Rod Beckstrom, a former U.S. cybersecurity official, will lead the organization that manages Internet domain names and addresses.

Former U.S. cybersecurity official Rod Beckstrom has been named the new CEO and president of ICANN.

His appointment was announced at the annual meeting Friday in Australia of ICANN, which stands for the Internet Corporation for Assigned Names and Numbers.

A global nonprofit, ICANN is responsible for assigning and managing Internet domain names and IP addresses, among other tasks.

New ICANN CEO Rod Beckstrom
Rod Beckstrom, ICANN CEO ICANN

"Rod Beckstrom has exactly the sort of strong personal and technical background that ICANN needs," ICANN Chairman Peter Dengate Thrush said in announcing the decision.

Beckstrom, who received his MBA from Stanford University, has served on the boards of several nonprofit groups and written four books. But it was his role as director of the U.S. National Cybersecurity Center (NCSC) where he made an impression. As head of the federal center, he oversaw a large, disparate agency spanning civilian, military and intelligence communities.

However, Beckstrom resigned his government role in March after complaining of interference from the National Security Agency.

In a letter to Department of Homeland Security Secretary Janet Napolitano, he said the NSA dominated most of his agency's efforts and that he was "unwilling to subjugate the NCSC underneath the NSA." Beckstrom defended the achievements of the NCSC and said he favored a decentralized approach so that security is not handled by any single organization.

Beckstrom's ICANN appointment triggered favorable statements from many sides.

"Rod Beckstrom is strikingly well-prepared to undertake a new role as CEO of ICANN," Vint Cert, who is considered to be the "father" of the Internet, said in a statement. "His experience in industry and government equip him for this global and very challenging job."

Beckstrom is an "outstanding choice to head ICANN. He understands people, institutions, and technology," Marc Rotenberg, executive director of the Electronic Privacy Information Center (EPIC), said in a statement. "He recognizes both the potential and the challenges for ICANN. And has stood up for the civil liberties of Internet users with courage and foresight."

ICANN has been criticized over the years for a host of reasons, including internal squabbles, the fees it levies, and the perceived shroud of secrecy under which it operates.

Last year, ICANN proposed new rules for Internet names that would expand suffixes beyond the familiar .com, .net, and .org domains. The proposal worried many who thought it would lead to confusion on the Internet.

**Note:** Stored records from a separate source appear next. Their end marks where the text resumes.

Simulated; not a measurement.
{"formula": "Hf5Ru6Sn", "space_group": "Immm", "property": "optical response and colour of a metal", "method": {"name": "r²SCAN", "program": "dft", "known_error": "In our tests on 21 metals, its reflectance near 633 nm missed the measured one by 4 percentage points in the median, but by 19 to 28 in copper, TiN and AuAl₂, and in an earlier test by 38 in VN."}, "notes": ["The spectrum is that of independent particles, without local fields or spin–orbit coupling. The free electrons' damping isn't calculated, but taken as 0.1 eV. The transitions between bands are smeared by 0.1 eV, and their lifetimes, which would smooth peaks and dips, are left out.", "A reflectance is a flat surface's at normal incidence, and the colour is that of its mirror reflection in daylight. They and ε are means over polarisations. The film is free-standing and has that mean ε, and the sunlight is AM1.5G. The sphere is far smaller than the wavelength, and a value for a range is a mean over photon energy. The dip is the lowest clear local minimum from 390 to 750 nm, and its place is only rough."], "caution": "Some of these results are doubtful; see the notes after them.", "values": {"unscreened_plasma_energy_of_free_electrons_eV": null, "polarisation_of_plasmon_and_onset": "none, as they are those of the mean ε", "lowest_plasmon_eV": null, "interband_onset_eV": null, "reflectance_percent": {"450 nm": 47, "550 nm": 49, "633 nm": 49, "650 nm": 50}, "permittivity_at_633_nm": {"ε1": 12, "ε2": 20}, "dip_in_reflectance": {"wavelength_nm": 460, "reflectance_percent": 46}, "interband_ε2": {"0.5 eV": 21, "0.75 eV": 22, "1 eV": 24, "1.25 eV": 31, "1.5 eV": 30, "2 eV": 20, "3 eV": 19, "5 eV": 15}, "colour_CIELAB": {"L*": 75, "a*": 0, "b*": 2, "C*": 2}, "sunlight_absorbed_by_an_opaque_piece_percent": 48, "daylight_through_a_10_nm_film_percent": 21, "width_of_hyperbolic_range_eV": 0.0, "absorption_of_a_small_sphere_in_water_um2_per_um3": {"400 to 700 nm": 8.9, "700 to 1350 nm": 3.2}, "mean_interband_ε2_from_800_to_2500_nm": 26}, "structure": {"cell": {"a": 4.555, "b": 6.453, "c": 13.689}, "sites": [["Hf", "2a", 0, 0, 0], ["Hf", "4i", 0, 0, 0.3371], ["Hf", "4j", 0.5, 0, 0.168], ["Ru", "4h", 0, 0.2555, 0.5], ["Ru", "8l", 0, 0.2476, 0.1682], ["Sn", "2d", 0.5, 0, 0.5]], "relaxed_in": "r²SCAN", "starting_structure": "a guess, made by putting other elements into another crystal's structure, and relaxing or resizing it with learned potentials"}, "ground_state": {"method": "r²SCAN", "program": "dft", "energy_above_hull_meV_per_atom": 4, "magnetic_order": "none"}, "notes_on_the_results": {"notes": ["In this method it is a semimetal, whose few free carriers depend on how the Fermi level is smeared. Their plasma energy comes out about 1.4 eV (1.5 along a, 1.1 along b and 1.4 along c), which is too rough to count as a value, and the plasmon gets none either.", "Up to 8 eV, the mean ε₂ of the transitions between bands has local peaks of 32 at 1.4 eV and 21 at 3.8 eV. It is already over 1 at 0.3 eV, the lowest energy that is looked at, so no onset is given.", "At 633 nm, depending on the polarisation, it reflects 50% along a, 47% along b and 50% along c, a contrast of 3 points.", "The absorption of a small sphere of it in water has no strong, clear peak between 0.5 and 5 eV, but rises to 35 μm² per μm³ by 5 eV. The sphere's plasmon needs ε₁ near −3.5 and a small ε₂.", "From 4.40 eV to 4.93 eV, ε₁ is negative for one polarisation and positive for another. But to count as hyperbolic it has to be larger in size than ε₂ in both, and no such range is 0.05 eV wide. Within that stretch it comes nearest at 4.54 eV, where ε is −1.2 + 17i along a, 1.2 + 17i along b and −0.74 + 18i along c."]}, "run_times": {"this_property": ["r²SCAN single point with independent-particle optics (12 atoms, 320 k-points, 160-point k-mesh for the optics, 236 bands, k·p interpolation between the k-points): 4.7 min on 4 vCPUs (Intel Xeon)."]}}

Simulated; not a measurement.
{"formula": "V3B4", "space_group": "Immm", "property": "Bader charges", "method": {"name": "r²SCAN, with Bader's analysis of the density", "program": "our DFT code", "known_error": "In our tests on over 100 crystals, our DFT code's and VASP's mean charges of an element differed by 0.01 e in the median, and by about 0.3 e at most, in perchlorates, where our DFT code's match a calculation with all the electrons."}, "notes": ["Sites are numbered by element in the order of the structure's list, and are given only where an element's atoms differ by 0.05 e or more.", "A Bader charge is not an oxidation state: in a salt it's usually smaller, and in an alloy it also counts how the atoms share the space.", "Our own script averages the atoms' charges, and gives any maximum of the density on a bond between two like atoms of a non-metal or metalloid to those atoms.", "Electrons between the atoms, as in an electride, count as an atom's unless the density has a maximum there."], "values": {"mean_charges_e": {"V": 1.16, "B": -0.87}, "charges_of_unlike_sites_e": {"V1": 1.32, "V2": 1.08, "B1": -0.77, "B2": -0.97}, "mean_basin_volumes_Å3": {"V": 8.6, "B": 8.3}}, "structure": {"cell": {"a": 2.967, "b": 3.025, "c": 13.155}, "sites": [["V", "2a", 0, 0, 0], ["V", "4j", 0.5, 0, 0.1875], ["B", "4i", 0, 0, 0.4344], ["B", "4j", 0.5, 0, 0.3633]], "relaxed_in": "r²SCAN", "starting_structure": "a calculated one from the Materials Project"}, "ground_state": {"method": "r²SCAN", "program": "our DFT code", "energy_above_hull_meV_per_atom": 0, "magnetic_order": "none"}, "run_times": {"this_property": ["Our DFT code, r²SCAN single point with Bader charges (7 atoms, 1,600 k-points): 12 s on 4 vCPUs (AMD EPYC)."]}}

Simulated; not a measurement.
{"formula": "Zr2V3Fe", "space_group": "R-3m", "property": "magnetic moments under pressure", "method": {"name": "r²SCAN, from cells of slightly less and more volume with the shape and atoms relaxed, at 0 K", "program": "dft", "known_error": "In our tests of r²SCAN on three strongly magnetic metals, the net moment's fall with pressure was within 12% of the measured one in two of them, but three times too small in YFe₂, and in 29 crystals whose d ln m/d ln V was 1 or more, another meta-GGA found no magnetic order in half, and typically differed by a factor of two in the rest."}, "notes": ["The remaining notes are on the crystal's structure and ground state.", "r²SCAN puts the magnetic metals Cr, Fe and Co too low in energy beside many of their compounds, so one that has been made can seem unstable, most of all where that element is among its competing phases.", "r²SCAN can give a metal moments that are too large, or that the real one lacks, and can choose the wrong order."], "structure": {"cell": {"a": 5.263, "c": 12.099}, "sites": [["Zr", "6c", 0, 0, 0.3741], ["V", "9d", 0.5, 0, 0.5], ["Fe", "3a", 0, 0, 0]], "relaxed_in": "r²SCAN", "starting_structure": "a calculated one from the Materials Project"}, "values": {"log_moment_slope_with_log_volume": 5.42, "hydrostatic_bulk_modulus_GPa": 116}, "ground_state": {"method": "r²SCAN", "program": "dft", "energy_above_hull_meV_per_atom": 3, "magnetic_order": "ferrimagnetic"}, "notes_on_the_results": {"notes": ["With 2% less and more volume (steps of 0.02 in ln V), and the shape and atoms relaxed, in the same magnetic order, the pressure changes by +2.46 and −2.17 GPa, which is a bulk modulus of 116 GPa. Each 1% of volume changes a by 0.28% and c by 0.45%.", "The integral of the spin density's size, which is 0.82 μB per atom, changes by −10.73% when squeezed and by +10.96% when stretched, so d ln m/d ln V is 5.42. The net moment changes by −0.088 and +0.120 μB per formula unit."]}, "run_times": {"this_property": ["r²SCAN relaxation in a fixed cell, 5 runs (6 atoms, 1,024 k-points, spin-polarised): from 15 s (2 steps) to 23 s (3 steps) on 16 vCPUs (Intel Xeon), summing to 89 s."]}}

But Beckstrom's comments upon his appointment reflect faith in the organization.

"The Internet has changed the way the world communicates and conducts commerce," Beckstrom said at a press conference. "And in no small way, this multi-stakeholder, bottom-up organization has been and will continue to be at the core of the Internet's ongoing evolution. Quite simply, the proof that ICANN works, is that the Internet works."